Please note, Mammoths count, they’re in the same family. We never said “Elephants” had to be limited to Elephants, but their whole family definitely should be on the list.
10) Elephant Man – Teen Titans
Let’s start off with a bit of a quandry, because I can’t tell you how little I know about Elephant Man. However, with how strange he is, I thought we had to include him in the list and lo and behold, he’s here. What I do know about him though, is that he’s basically a literal elephant who happens to stand and walk upright. That doesn’t really tell us much, but here’s a few more facts.
One of the Teen Titans villains, Elephant Man is part of the Brotherhood of Evil. Honestly, you don’t get any more evil than that. Other than him being evil, we know that’s he’s really strong and that’s apparent because he’s an elephant. He also joined the Brotherhood of Evil along side Goldilocks. Yeah, you know, a character inspired by Goldilocks and The Three Bears… Comics are so strange.
9) Loxodon – Magic: the Gathering
‘Ware thee who’d cross the Razorfields of New Phyrexia, who would tangle with the Selesnya druids on Ravnica, who who wander the crags of the Temur highlands on Tarkir, for you dare run afoul of loxodons…
Too dramatic? Well the elephant folk of Magic’s many worlds are an impressive breed, and rapidly gaining in popularity since they spread to D&D. Huge, placid folk who nevertheless carry enormous hammers or tree-trunk clubs. They typically tap into white mana with a tip into green, reflective of their urge to seek harmony, and balance, while still able to bring the full force of their gigantic forms to bear when that harmony is threatened.
8) Mammoths – Skyrim
Ok, so the mammoths wandering the tundra of Skyrim, herded by their giant caretakers may not have a great deal of personality compared to some of the other entries on this list, they just kind of move around, sometimes with friends. But it’s the relationship between the woolly charges and their giants that sets them apart from any other creature in the world of Skyrim, they immediately becoming enraged whenever their giant is injured, carved with the marks of possession along their great sweeping tusks, and of course, the famous mourning giant.
Wandering the salt flats of Eastmarch the curious Dragonborn will find a giant standing, never acting aggressive, no matter how close the Dragonborn gets, staring morosely down at a mammoth lying on its side in the volcanically heated water. His face is a picture of sorrow, not an extreme distortion of weeping grief, but downcast, crushed, and it’s subtle enough in a game that does a very good job of portraying emotions that the tableau is a poignant moment that makes you feel really… really bad for killing him too.
7) Crystal Beast Amber Mammoth – YuGiOh (4Kids Version)

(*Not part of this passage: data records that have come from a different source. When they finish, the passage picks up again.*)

W -5.47 3.871 6.939
W -2.735 3.871 6.939
W 0.001 3.872 6.939
W -11.854 6.451 6.939
W -9.118 6.451 6.939
W 0.001 0.001 9.09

When I thought about this list, this one kept coming up in my mind. I had to sneak him into the honourables, or number 10. As a YuGiOh! card, it’s pretty standard affair: 1700 attack, 1600 defense, so it’s not exactly a weak card. The effect looks for other Crystal Beasts that are under attack and this mammoth attacks instead. Nothing immensely incredible, but it packs a punch.
However, we’re specifically giving the entry to the 4Kids version of this creature. In the YuGiOh anime, the 4Kids version is an imitation of Arnold Schwarzenegger. I’ve actually gone out of my way, to find this exact episode and find exactly this moment – and yes, it’s not an exaggeration, this is how it is in the 4Kids edit of YuGiOh. Excellent, we need more monsters like this.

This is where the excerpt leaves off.